[Problem description] Set down exactly the lines of the records from the top to the line containing "Answer: DOS near EF (about ±0.4"; include both.

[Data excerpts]
-------------------------
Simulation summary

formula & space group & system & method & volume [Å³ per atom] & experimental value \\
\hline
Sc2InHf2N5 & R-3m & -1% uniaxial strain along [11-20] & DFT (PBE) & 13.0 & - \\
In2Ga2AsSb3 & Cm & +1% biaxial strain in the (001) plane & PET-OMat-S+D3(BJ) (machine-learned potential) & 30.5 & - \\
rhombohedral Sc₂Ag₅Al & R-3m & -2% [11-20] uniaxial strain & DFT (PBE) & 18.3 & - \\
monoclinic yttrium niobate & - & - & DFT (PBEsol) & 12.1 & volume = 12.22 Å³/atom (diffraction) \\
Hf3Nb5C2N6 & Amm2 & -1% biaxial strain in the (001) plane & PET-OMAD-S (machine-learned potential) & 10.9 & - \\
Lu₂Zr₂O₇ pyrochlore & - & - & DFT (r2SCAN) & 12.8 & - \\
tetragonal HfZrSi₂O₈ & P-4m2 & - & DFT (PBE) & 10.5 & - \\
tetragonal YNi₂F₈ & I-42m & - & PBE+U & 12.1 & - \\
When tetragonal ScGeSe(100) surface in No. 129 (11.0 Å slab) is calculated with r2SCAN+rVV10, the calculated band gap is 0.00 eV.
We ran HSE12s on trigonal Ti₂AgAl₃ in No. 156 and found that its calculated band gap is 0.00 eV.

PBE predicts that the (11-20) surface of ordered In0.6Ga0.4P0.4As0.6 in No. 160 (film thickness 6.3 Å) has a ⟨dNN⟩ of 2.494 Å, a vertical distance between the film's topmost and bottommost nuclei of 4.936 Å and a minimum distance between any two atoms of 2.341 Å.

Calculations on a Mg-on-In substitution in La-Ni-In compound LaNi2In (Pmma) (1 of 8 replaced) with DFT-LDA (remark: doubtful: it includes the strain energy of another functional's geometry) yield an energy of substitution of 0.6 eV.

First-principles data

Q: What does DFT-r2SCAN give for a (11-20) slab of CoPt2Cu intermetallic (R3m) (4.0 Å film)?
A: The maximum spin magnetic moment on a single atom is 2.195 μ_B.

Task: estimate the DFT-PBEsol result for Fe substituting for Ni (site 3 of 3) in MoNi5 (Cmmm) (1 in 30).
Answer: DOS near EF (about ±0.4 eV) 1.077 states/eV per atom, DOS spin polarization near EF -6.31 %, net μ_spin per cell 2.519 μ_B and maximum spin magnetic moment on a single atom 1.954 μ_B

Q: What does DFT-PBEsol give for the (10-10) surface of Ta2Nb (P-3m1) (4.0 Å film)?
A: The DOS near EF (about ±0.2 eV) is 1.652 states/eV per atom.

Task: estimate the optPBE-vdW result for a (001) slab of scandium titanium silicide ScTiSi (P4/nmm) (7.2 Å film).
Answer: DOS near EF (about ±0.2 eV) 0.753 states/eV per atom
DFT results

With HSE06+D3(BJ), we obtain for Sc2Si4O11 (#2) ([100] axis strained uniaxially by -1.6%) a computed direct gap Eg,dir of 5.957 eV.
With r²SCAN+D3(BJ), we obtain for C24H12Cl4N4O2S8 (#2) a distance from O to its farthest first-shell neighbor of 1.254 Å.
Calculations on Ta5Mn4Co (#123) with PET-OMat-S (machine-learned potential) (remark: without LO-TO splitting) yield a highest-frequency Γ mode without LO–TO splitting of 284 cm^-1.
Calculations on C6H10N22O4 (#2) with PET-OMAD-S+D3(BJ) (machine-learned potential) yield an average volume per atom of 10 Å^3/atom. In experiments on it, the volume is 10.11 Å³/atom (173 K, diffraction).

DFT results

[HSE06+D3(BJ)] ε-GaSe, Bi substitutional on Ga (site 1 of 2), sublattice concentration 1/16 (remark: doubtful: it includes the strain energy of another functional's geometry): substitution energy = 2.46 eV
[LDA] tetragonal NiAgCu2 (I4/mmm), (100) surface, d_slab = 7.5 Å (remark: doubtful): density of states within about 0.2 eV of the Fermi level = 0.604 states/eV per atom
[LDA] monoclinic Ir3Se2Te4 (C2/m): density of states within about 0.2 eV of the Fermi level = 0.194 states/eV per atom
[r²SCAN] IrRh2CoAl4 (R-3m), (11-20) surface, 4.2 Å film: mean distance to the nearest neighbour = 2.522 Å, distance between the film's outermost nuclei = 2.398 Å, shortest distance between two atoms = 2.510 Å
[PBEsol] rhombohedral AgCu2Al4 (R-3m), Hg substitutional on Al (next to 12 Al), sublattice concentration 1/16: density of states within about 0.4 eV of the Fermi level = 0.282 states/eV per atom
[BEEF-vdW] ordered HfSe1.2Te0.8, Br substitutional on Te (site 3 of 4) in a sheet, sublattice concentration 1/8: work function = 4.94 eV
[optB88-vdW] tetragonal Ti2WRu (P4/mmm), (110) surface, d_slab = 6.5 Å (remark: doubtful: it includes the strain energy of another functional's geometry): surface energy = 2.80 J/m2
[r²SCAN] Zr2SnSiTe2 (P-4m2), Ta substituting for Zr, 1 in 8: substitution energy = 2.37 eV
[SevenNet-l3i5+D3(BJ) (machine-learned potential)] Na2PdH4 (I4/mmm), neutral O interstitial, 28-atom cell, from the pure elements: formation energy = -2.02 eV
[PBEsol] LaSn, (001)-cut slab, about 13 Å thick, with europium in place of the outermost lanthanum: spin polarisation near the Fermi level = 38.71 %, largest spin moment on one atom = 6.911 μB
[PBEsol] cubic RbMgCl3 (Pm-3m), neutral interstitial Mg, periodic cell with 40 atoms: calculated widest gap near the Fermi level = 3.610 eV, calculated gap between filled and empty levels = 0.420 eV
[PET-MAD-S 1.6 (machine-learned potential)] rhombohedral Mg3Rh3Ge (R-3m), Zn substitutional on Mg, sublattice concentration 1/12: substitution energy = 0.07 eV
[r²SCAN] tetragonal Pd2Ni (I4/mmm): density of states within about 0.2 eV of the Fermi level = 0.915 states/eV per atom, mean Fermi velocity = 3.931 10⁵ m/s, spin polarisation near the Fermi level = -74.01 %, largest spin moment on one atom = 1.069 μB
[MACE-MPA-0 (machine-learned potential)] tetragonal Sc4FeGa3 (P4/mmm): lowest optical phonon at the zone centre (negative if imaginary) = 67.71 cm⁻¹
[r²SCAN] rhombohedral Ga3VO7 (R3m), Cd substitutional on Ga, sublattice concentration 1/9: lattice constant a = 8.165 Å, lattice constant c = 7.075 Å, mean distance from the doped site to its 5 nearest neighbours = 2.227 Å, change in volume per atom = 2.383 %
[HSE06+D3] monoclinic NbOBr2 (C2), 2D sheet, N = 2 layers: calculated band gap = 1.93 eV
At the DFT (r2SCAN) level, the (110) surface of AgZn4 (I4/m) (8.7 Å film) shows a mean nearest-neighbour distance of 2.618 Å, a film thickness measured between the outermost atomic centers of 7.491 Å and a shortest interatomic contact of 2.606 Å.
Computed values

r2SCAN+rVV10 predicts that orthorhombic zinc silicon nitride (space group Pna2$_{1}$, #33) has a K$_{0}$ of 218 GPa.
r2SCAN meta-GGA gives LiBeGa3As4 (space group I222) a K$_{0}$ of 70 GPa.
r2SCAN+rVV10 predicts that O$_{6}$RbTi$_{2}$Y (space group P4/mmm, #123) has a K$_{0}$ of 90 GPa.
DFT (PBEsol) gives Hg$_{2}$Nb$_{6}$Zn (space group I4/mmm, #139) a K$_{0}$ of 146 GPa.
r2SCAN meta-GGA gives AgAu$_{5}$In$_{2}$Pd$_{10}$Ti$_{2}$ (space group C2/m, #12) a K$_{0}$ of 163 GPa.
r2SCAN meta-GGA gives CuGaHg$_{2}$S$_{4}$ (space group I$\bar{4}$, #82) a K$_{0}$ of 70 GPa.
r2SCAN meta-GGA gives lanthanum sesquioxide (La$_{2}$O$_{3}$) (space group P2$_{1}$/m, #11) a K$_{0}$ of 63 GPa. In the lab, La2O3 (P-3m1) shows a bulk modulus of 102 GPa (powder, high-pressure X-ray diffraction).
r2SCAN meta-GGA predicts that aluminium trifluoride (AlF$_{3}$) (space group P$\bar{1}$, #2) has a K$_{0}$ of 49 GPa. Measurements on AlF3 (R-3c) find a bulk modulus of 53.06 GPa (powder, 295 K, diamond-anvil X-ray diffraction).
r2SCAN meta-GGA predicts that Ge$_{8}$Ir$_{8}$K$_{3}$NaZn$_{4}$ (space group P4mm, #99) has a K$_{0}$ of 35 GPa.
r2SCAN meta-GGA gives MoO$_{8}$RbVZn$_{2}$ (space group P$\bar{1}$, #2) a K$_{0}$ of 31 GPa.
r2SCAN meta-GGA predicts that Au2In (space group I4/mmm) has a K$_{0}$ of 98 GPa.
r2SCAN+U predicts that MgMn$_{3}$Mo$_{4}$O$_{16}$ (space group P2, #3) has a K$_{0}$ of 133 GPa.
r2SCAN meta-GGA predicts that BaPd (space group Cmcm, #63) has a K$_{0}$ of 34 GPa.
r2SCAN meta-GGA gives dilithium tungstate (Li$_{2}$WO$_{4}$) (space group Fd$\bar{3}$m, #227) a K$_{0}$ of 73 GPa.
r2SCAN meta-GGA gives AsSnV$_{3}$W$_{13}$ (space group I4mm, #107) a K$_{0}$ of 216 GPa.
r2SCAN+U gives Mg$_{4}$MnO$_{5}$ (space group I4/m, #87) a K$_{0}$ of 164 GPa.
-------------------------
[Answer for this exercise]
Simulation summary

formula & space group & system & method & volume [Å³ per atom] & experimental value \\
\hline
Sc2InHf2N5 & R-3m & -1% uniaxial strain along [11-20] & DFT (PBE) & 13.0 & - \\
In2Ga2AsSb3 & Cm & +1% biaxial strain in the (001) plane & PET-OMat-S+D3(BJ) (machine-learned potential) & 30.5 & - \\
rhombohedral Sc₂Ag₅Al & R-3m & -2% [11-20] uniaxial strain & DFT (PBE) & 18.3 & - \\
monoclinic yttrium niobate & - & - & DFT (PBEsol) & 12.1 & volume = 12.22 Å³/atom (diffraction) \\
Hf3Nb5C2N6 & Amm2 & -1% biaxial strain in the (001) plane & PET-OMAD-S (machine-learned potential) & 10.9 & - \\
Lu₂Zr₂O₇ pyrochlore & - & - & DFT (r2SCAN) & 12.8 & - \\
tetragonal HfZrSi₂O₈ & P-4m2 & - & DFT (PBE) & 10.5 & - \\
tetragonal YNi₂F₈ & I-42m & - & PBE+U & 12.1 & - \\
When tetragonal ScGeSe(100) surface in No. 129 (11.0 Å slab) is calculated with r2SCAN+rVV10, the calculated band gap is 0.00 eV.
We ran HSE12s on trigonal Ti₂AgAl₃ in No. 156 and found that its calculated band gap is 0.00 eV.

PBE predicts that the (11-20) surface of ordered In0.6Ga0.4P0.4As0.6 in No. 160 (film thickness 6.3 Å) has a ⟨dNN⟩ of 2.494 Å, a vertical distance between the film's topmost and bottommost nuclei of 4.936 Å and a minimum distance between any two atoms of 2.341 Å.

Calculations on a Mg-on-In substitution in La-Ni-In compound LaNi2In (Pmma) (1 of 8 replaced) with DFT-LDA (remark: doubtful: it includes the strain energy of another functional's geometry) yield an energy of substitution of 0.6 eV.

First-principles data

Q: What does DFT-r2SCAN give for a (11-20) slab of CoPt2Cu intermetallic (R3m) (4.0 Å film)?
A: The maximum spin magnetic moment on a single atom is 2.195 μ_B.

Task: estimate the DFT-PBEsol result for Fe substituting for Ni (site 3 of 3) in MoNi5 (Cmmm) (1 in 30).
Answer: DOS near EF (about ±0.4 eV) 1.077 states/eV per atom, DOS spin polarization near EF -6.31 %, net μ_spin per cell 2.519 μ_B and maximum spin magnetic moment on a single atom 1.954 μ_B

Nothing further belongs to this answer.